Although there is information on the performance of transition models for attached flows around airfoils, little is known about their performance for bluff body flows, such as those around wheels or cylinders. This project will improve our understanding of transition modelling and the correlation between CFD and scale wind tunnel experiments on realistic industrial geometries.
In most industrial aerodynamic applications, such as aerospace, motorsport, and renewables, wind tunnel experiments are typically performed at Reynolds numbers significantly lower than full-scale. This leads to correlation issues between conventional CFD (which assumes fully turbulent boundary layers) and wind tunnel tests. One solution is to fix transition on the wind tunnel model, usually done using wires, grit strips, or zig-zag tape. While this is relatively easy for simple shapes, it is challenging for complicated, realistic industrial geometries.
While the focus is on computational methods, there is also an opportunity to conduct wind tunnel experiments for correlation data using the University of Southampton's extensive wind tunnel facilities.

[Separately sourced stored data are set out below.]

First-principles data

| crystal | case | method | remark | initial-state O 1s binding-energy shift (relative to its element's mean in the defect-free film) [eV] | initial-state O 1s binding-energy shift (relative to the same atom without the defect) [eV] |
|---|---|---|---|---|---|
| amorphous-phase InGaZnO₄ | O atom (bonded to 2 In and 1 Zn; to 3 In and 1 Zn without the defect; 1.89 Å from the defect) at interstitial H (charge +1; as a hydroxyl; nearest metals Zn at 2.5 Å, Zn at 2.5 Å, In at 2.6 Å, In at 2.8 Å and In at 3.1 Å) | r²SCAN | not checked against measurements; a learned potential made the glass; includes a lasting rearrangement of the glass; without the cell's charged background, about 0.2 eV higher per unit of positive charge; with the core hole its sign may differ | -0.01 | 0.20 |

First-principles data

r²SCAN predicts that Ge migration by the interstitial mechanism in Ti2N [P42/mnm] has a Ge magnetic moment in the lowest-energy configuration of 0.0 Bohr magnetons, a relaxation volume Ω_rel of the lowest-energy state of 21.4 Å³ and a shortest Ge-Ti distance in the lowest-energy state of 2.29 Å.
First-principles data

When polar orthorhombic (Pca21) ZrO2 with Al on 3.12% of the cation sites, Ga on 3.12% of the cation sites and compensating vacancies on 1.56% of the O sites (stress-free, one quasi-random Zr30AlGaO63 cell, uniform polarization reversal with the polar and spacer layers swapping roles) is calculated with HSE06 on r²SCAN+rVV10 geometries (remark: not checked against measurements), the switching barrier Eb is 25.3 meV per formula unit.
We ran PBEsol + Landauer transport on the (111)[1-10] symmetric tilt grain boundary in C11b MoSi2 (remark: the same calculation in r2SCAN missed its lab check on pure metals' clean boundaries; sensitive to the cell, as the crystal has few channels) and found that its resistance–area product (RA) is 13.7 fΩ m², its R̄ is 64.5 % and its specific Landauer conductance (per unit area) is 0.04724 ×10¹⁵ S/m².
We ran DFT (r2SCAN) on layered hexagonal (held flat) AlN with Mg on 25% of the cation sites and Si on 25% of the cation sites (stress-free, one quasi-random Al24Mg12Si12N48 cell) (remark: not checked against measurements) and found that its relative energy with respect to the wurtzite phase is 278.7 meV per formula unit.
When Hg on Hf's site in monoclinic HfO2 in P21/c (in its lowest form at each charge) is calculated with hybrid DFT (HSE06) (remark: not checked against measurements), the formation energy change ΔE_form of the defect in charge state 0 for a -1.5% hydrostatic change in cell volume is 186 meV, the formation energy change ΔE_form of the defect in charge state 0 for a +1.5% hydrostatic change in cell volume is -182 meV, the formation energy at -2% (001) biaxial strain relative to the unstrained crystal, q = 0 is 408 meV, the formation energy at +2% (001) biaxial strain relative to the unstrained crystal, q = 0 is -465 meV, the formation energy relative to the unstrained crystal at -1% strain under [100] uniaxial stress, defect charge 0 is 94 meV and the formation energy relative to the unstrained crystal at +1% strain under [100] uniaxial stress, defect charge 0 is -98 meV.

DFT results

Crystal  Space group  Method  Result
ZrVCu<sub>2</sub>Ge<sub>4</sub>  No. 99  DFT-PBEsol  density of states within about 0.2 eV of the Fermi energy 0.287 states/eV per atom; shear modulus (VRH average) 85.19 GPa; Young's modulus (Voigt–Reuss–Hill average) 211.9 GPa; c<sub>11</sub> 233.4 GPa; c<sub>12</sub> 98.11 GPa; c<sub>13</sub> 92.94 GPa
SrMoPO<sub>2</sub>  No. 123  DFT-PBEsol  density of states within about 0.2 eV of the Fermi energy 0.317 states/eV per atom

Simulation summary

potassium oxide (space group P-62m, No. 189) by r2SCAN → shear modulus 12 GPa, Young's modulus of elasticity 33 GPa
molybdenum(III) oxide (space group R-3c, No. 167) by r2SCAN → shear modulus 169.2 GPa, Young's modulus of elasticity 426 GPa
FePtSi2 (space group Pmn21) by r2SCAN → shear modulus 94 GPa, Young's modulus of elasticity 238 GPa
YSiO2N (space group Pnma, No. 62) by r2SCAN → shear modulus 142 GPa, Young's modulus of elasticity 357 GPa
copper gallium chromium oxide (Cu7GaCr6O14) (space group R-3, No. 148) by r2SCAN+U → shear modulus 59 GPa, Young's modulus of elasticity 158 GPa
titanium ruthenium oxide (TiRu2O6) (space group P4_2/mnm, No. 136) by r2SCAN+U → shear modulus 104 GPa, Young's modulus of elasticity 275 GPa
lutetium iron phosphide (LuFe4P2) (space group P4_2/mnm, No. 136) by r2SCAN → shear modulus 63 GPa, Young's modulus of elasticity 163 GPa
Rb2Ti2C9S4 (space group P-3m1) by r2SCAN → shear modulus 37 GPa, Young's modulus of elasticity 94 GPa
SbTeBr (space group Pnma) by r2SCAN+rVV10 → shear modulus 6 GPa, Young's modulus of elasticity 17 GPa
BaAgSb (space group P-6m2) by r2SCAN+rVV10 → shear modulus 28 GPa, Young's modulus of elasticity 69 GPa
magnesium selenide (space group I-43d, No. 220) by r2SCAN → shear modulus 20 GPa, Young's modulus of elasticity 52 GPa
intermetallic MnCo2Pt (space group Fm-3m, No. 225) by r2SCAN → shear modulus 68 GPa, Young's modulus of elasticity 181 GPa
WBO4 (space group I4_1/amd, No. 141) by r2SCAN → shear modulus 126 GPa, Young's modulus of elasticity 328 GPa
intermetallic CrRu4Ga3 (space group I4/mmm, No. 139) by r2SCAN → shear modulus 106 GPa, Young's modulus of elasticity 273 GPa
intermetallic Ag5HgIn2 (space group Amm2, No. 38) by r2SCAN+rVV10 → shear modulus 26 GPa, Young's modulus of elasticity 72 GPa
sodium strontium iodide (NaSrI3) (space group R-3, No. 148) by r2SCAN → shear modulus 6 GPa, Young's modulus of elasticity 15 GPa
vanadium cobalt hydride (VCo4H5) (space group I4/m, No. 87) by PBEsol → shear modulus 134 GPa, Young's modulus of elasticity 340 GPa
Y2MnNi2Si5 (space group Ibam) by r2SCAN → shear modulus 83 GPa, Young's modulus of elasticity 203 GPa
intermetallic TaCo3 (space group P6_3/mmc, No. 194) by r2SCAN → shear modulus 71 GPa, Young's modulus of elasticity 194 GPa
vanadium cobalt gallium germanide (V3Co3GaGe2) (space group P-62m, No. 189) by r2SCAN → shear modulus 71 GPa, Young's modulus of elasticity 187 GPa
molybdenum manganese carbide (MoMn5C3) (space group Cm, No. 8) by PBEsol → shear modulus 108 GPa, Young's modulus of elasticity 284 GPa
Li3Fe(O2)3 (space group P6_322, No. 182) by r2SCAN+U → shear modulus 36 GPa, Young's modulus of elasticity 94 GPa
intermetallic YPt4In (space group F-43m, No. 216) by r2SCAN → shear modulus 58 GPa, Young's modulus of elasticity 158 GPa
copper gallium chromium oxide (CuGaCrO4) (space group Imma, No. 74) by r2SCAN+U → shear modulus 80 GPa, Young's modulus of elasticity 212 GPa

This project offers a unique opportunity to work on a relevant engineering problem at the Airbus Noise Technology Centre (ANTC), part of the University of Southampton's Faculty of Engineering and Physical Sciences.
The ANTC was established in 2008 as a result of the long-standing collaboration between Airbus and the University on various research and development projects. The centre brings together academic staff, research fellows, and PhD students to solve industrially relevant problems using state-of-the-art computer simulations and wind tunnel testing.